Condos have been the segment of the housing market that has been the slowest to recover from our most recent real estate recession. However, due to lack of current inventory (there is now less than a two-month supply of condos for sale between $150,000 and $250,000) condos are enjoying a fourth quarter comeback with a 4.08% rate of appreciation in 2013. That’s the largest one-year appreciation rate in over five years. Over the last six months, approximately 100 condos have sold per month. That’s a lot of field goals from an all-time low of 35 condo sales in January 2012. All geographical areas have benefitted from this resurgence with an overall 16% increase in the number of units sold and a 32% decline in days on the market in 2013.
However, extending the metaphor on this Super Bowl Sunday, there’s a lot of locker room strategies, planning and practice that go into making a successful condo association which is the governing body of a condo community. There have been very few new condo developments in the past five years and many existing homeowners associations are struggling with heavy dues and assessments for replacement of common areas. Depending upon whether the condo development was organized as a site condo with limited common areas or as a full service condo community, replacement and repairs can be a heavy burden on condo owners. And the higher the dues, the more difficult it is to find a qualified new condo buyer as the required dues figure prominently in their ability to qualify for a mortgage. An inadequately funded HOA can also result in loss of long- term mortgage investors like VA and FHA, the most popular mortgage programs for condo financing.

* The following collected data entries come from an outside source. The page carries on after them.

Simulation summary

1. the third transition state in the aqueous cleavage of the In-Sb bond of InCl2(H2O)-SbH2 (a cluster model of InSb) by H3PO4, 3 further explicit waters, etchant at 1 mol/L, a path on which the metal first binds the new group; at this point: In-Sb breaks: ωB97M-V/SMD//B3LYP-D4 Wiberg bond index of the In–Sb bond to the leaving group 0.10, intrinsic atomic orbital (IAO) charge on the In center 1.31 e, leaving-antimony IAO charge 0.37 e
2. intermediate in the aqueous cleavage of the In-Sb bond of InCl2(H2O)-SbH2 (a cluster model of InSb) by acid hydrolysis with H3O⁺, 3 further explicit waters, etchant at 1 mol/L, hydrolysis; at this point: with the bond whole and no new group other than water on the metal: ωB97M-V/SMD//B3LYP-D4 Wiberg bond index of the In–Sb bond to the leaving group 0.58, intrinsic atomic orbital (IAO) charge on the In center 1.17 e, leaving-antimony IAO charge 0.58 e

Calculated properties

At the r²SCAN+rVV10 level, SrIn2As2 (space group P63/mmc) (remark: without LO-TO splitting) shows a highest-frequency Γ mode without LO–TO splitting of 212 cm-1. According to DFT (r2SCAN), ThAu (space group Cmcm) (remark: without LO-TO splitting) has a highest-frequency Γ mode without LO–TO splitting of 119 cm-1. At the r²SCAN+rVV10 level, monoclinic AuS (space group C2/m) (remark: without LO-TO splitting) shows a highest-frequency Γ mode without LO–TO splitting of 349 cm-1. At the DFT (r2SCAN) level, BaPtF6 (space group R-3) (remark: without LO-TO splitting) shows a highest-frequency Γ mode without LO–TO splitting of 598 cm-1. At the DFT (r2SCAN) level, rhombohedral YBi(BO<sub>3</sub>)<sub>2</sub> (space group R-3) (remark: without LO-TO splitting) shows a highest-frequency Γ mode without LO–TO splitting of 1239 cm-1. According to DFT (r2SCAN), cubic ZrB<sub>12</sub> (space group Fm-3m) (remark: without LO-TO splitting) has a highest-frequency Γ mode without LO–TO splitting of 1104 cm-1. When ZrB12 (Fm-3m) is measured, the highest zone-centre phonon is 1090 cm⁻¹ (single crystal, polarised Raman scattering). According to DFT (r2SCAN), tetragonal Sr<sub>2</sub>CaRuO<sub>6</sub> (space group I4/m) (remark: has imaginary modes; without LO-TO splitting) has a highest-frequency Γ mode without LO–TO splitting of 752 cm-1. At the DFT (r2SCAN) level, cubic perovskite CsSrF<sub>3</sub> (remark: without LO-TO splitting) shows a highest-frequency Γ mode without LO–TO splitting of 355 cm-1. According to r²SCAN+U, BaCo(CO3)2 (space group P-1) (remark: has imaginary modes; without LO-TO splitting) has a highest-frequency Γ mode without LO–TO splitting of 1422 cm-1. At the r²SCAN+rVV10 level, RbSeH (space group P21/m) (remark: without LO-TO splitting) shows a highest-frequency Γ mode without LO–TO splitting of 2353 cm-1. According to r²SCAN+rVV10, monoclinic C<sub>4</sub>H<sub>4</sub>MnN<sub>8</sub>O<sub>2</sub> (space group P2<sub>1</sub>/c) (remark: without LO-TO splitting) has a highest-frequency Γ mode without LO–TO splitting of 3246 cm-1. According to DFT (r2SCAN), tetragonal Fe<sub>2</sub>MnAl (space group I4mm) (remark: without LO-TO splitting) has a highest-frequency Γ mode without LO–TO splitting of 360 cm-1. According to DFT (r2SCAN), trigonal SrZn<sub>2</sub>P<sub>2</sub> (space group P-3m1) (remark: without LO-TO splitting) has a highest-frequency Γ mode without LO–TO splitting of 303 cm-1. When SrZn2P2 (P-3m1) is measured, the highest zone-centre phonon is 313 cm⁻¹ (film, Raman). At the r²SCAN+rVV10 level, AgP15 (space group P-1) (remark: without LO-TO splitting) shows a highest-frequency Γ mode without LO–TO splitting of 475 cm-1. According to r²SCAN+rVV10, orthorhombic Ba<sub>2</sub>SrBi<sub>2</sub> (space group Cmc2<sub>1</sub>) (remark: without LO-TO splitting) has a highest-frequency Γ mode without LO–TO splitting of 143 cm-1. At the r²SCAN+rVV10 level, Sn4Se3S (space group Pm) (remark: without LO-TO splitting) shows a highest-frequency Γ mode without LO–TO splitting of 253 cm-1.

DFT results

| Compound | Space group | Case | Method | Surface energy [J/m2] |
|---|---|---|---|---|
| Hf4In5Al(120) slab | P4/m | - | r2SCAN | 1.35 |
| ZrTi2Sb(001) slab | P4_2/mmc | - | r2SCAN | 1.48 |
| TlSc4S3 | P63/mmc | (10-11) surface | r2SCAN | 0.97 |
| LiHf2N3(110) slab | Cmcm | - | r2SCAN | 1.30 |
| Ta8Ru(21-31) slab | R-3 | - | r²SCAN+rVV10 | 3.23 |
| Au2HfIn | Fm-3m | (211) surface | PBEsol | 1.31 |
| AuGaO2(10-10) slab | P6_3/mmc | - | r2SCAN | 0.88 |
| Mn8Co(110) slab | I4/mmm | - | r2SCAN | 1.77 |
| Hf3O3N2(023) slab | Cmcm | - | r²SCAN+rVV10 | 1.47 |
| Ca2Cu7Al3 | P2/m | (100) surface | r2SCAN | 1.32 |
| Li5MgIn2(10-14) slab | R-3m | - | r2SCAN | 0.74 |
| BaNd2NiO5(015) slab | Immm | - | r²SCAN+U | 0.97 |
| La4SnBi2 | I-42d | (112) surface | PBEsol | 0.92 |
| AgCdGaTe3(111) slab | Cc | - | r²SCAN+rVV10 | 0.45 |
| PrNi2Sn2(001) slab | I4/mmm | non-spin-polarized | r²SCAN+rVV10 | 1.29 |
| Ho6BiO12(0001) slab | R-3 | - | r2SCAN | 0.93 |
| CaZn(CO3)2(10-14) slab | R-3 | - | r2SCAN | 0.49 |
| AgCd2GaS4 | Cm | (11-1) surface | r2SCAN | 0.34 |
| TiTa2O6(001) slab | P-1 | - | r2SCAN | 1.29 |
| Fe3Ir | P4/mmm | (311) surface | r2SCAN | 2.71 |
| Cs2NaSbCl6 double perovskite(311) slab | - | - | r²SCAN+rVV10 | 0.30 |
| YBeBi(010) slab | Cmcm | - | r²SCAN+rVV10 | 0.21 |
| Cd2Sn2As3P(40-1) slab | C2 | - | r2SCAN | 0.67 |
| CsCl-type SmRh(210) slab | - | - | r2SCAN | 1.33 |
| Ga2GeO5(011) slab | P-1 | - | r2SCAN | 1.11 |
| Sr3Ga2O6(100) slab | I4/mmm | - | r2SCAN | 0.98 |
| CaPd2O4 | I41/a | (110) surface | r2SCAN | 1.21 |
| MnCr2S4 | C2/m | (201) surface | r2SCAN | 0.68 |
| titanium monoxide(100) slab | Fm-3m | - | PBEsol | 0.83 |
| LaFeSi(001) slab | P4/nmm | - | r²SCAN+rVV10 | 0.62 |
| La4MnOS6(11-22) slab | P6_3mc | - | r2SCAN | 0.76 |
| ErGaO3(10-10) slab | P6_3cm | - | r2SCAN | 1.21 |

And, unfortunately, most of our condos were built in the early 1980s or 1990s and they are now reaching the age where roofs and driveways need to be replaced, exteriors repainted, decks replaced, et cetera. If there has not been adequate reserves collected as part of the monthly homeowners association dues, special assessments have to be levied. That’s where our state housing authority (AHFC) has come to the rescue with a winning strategy. Recognizing the aging condo supply, AHFC has devised a loan program available to HOAs which finances major improvements and/or repairs to common areas. The loan amount is determined by AHFC to complete a project and/or restore reserves. The loan term is up to 15 years and the interest rate is established at the time of underwriting based on AHFCs multi-family rate.
The collateral is secured by a note and unrecorded assignments of income. It does not lien the individual units or require a special assessment. The caveat to this program is that 75% of unit owners must approve the loan request. Getting 75% of unit owners to approve anything is always nothing less than a logistical challenge, but this program is worth the effort for HOAs facing special assessments. The upkeep and replacement of common areas, including fencing and landscaping, add value to a community and individual units. This relatively new and little known AHFC program is an overtime touchdown for struggling associations. To apply, visit the AHFC website (www.ahfc.us), tab under other loan programs and look for Association Loan.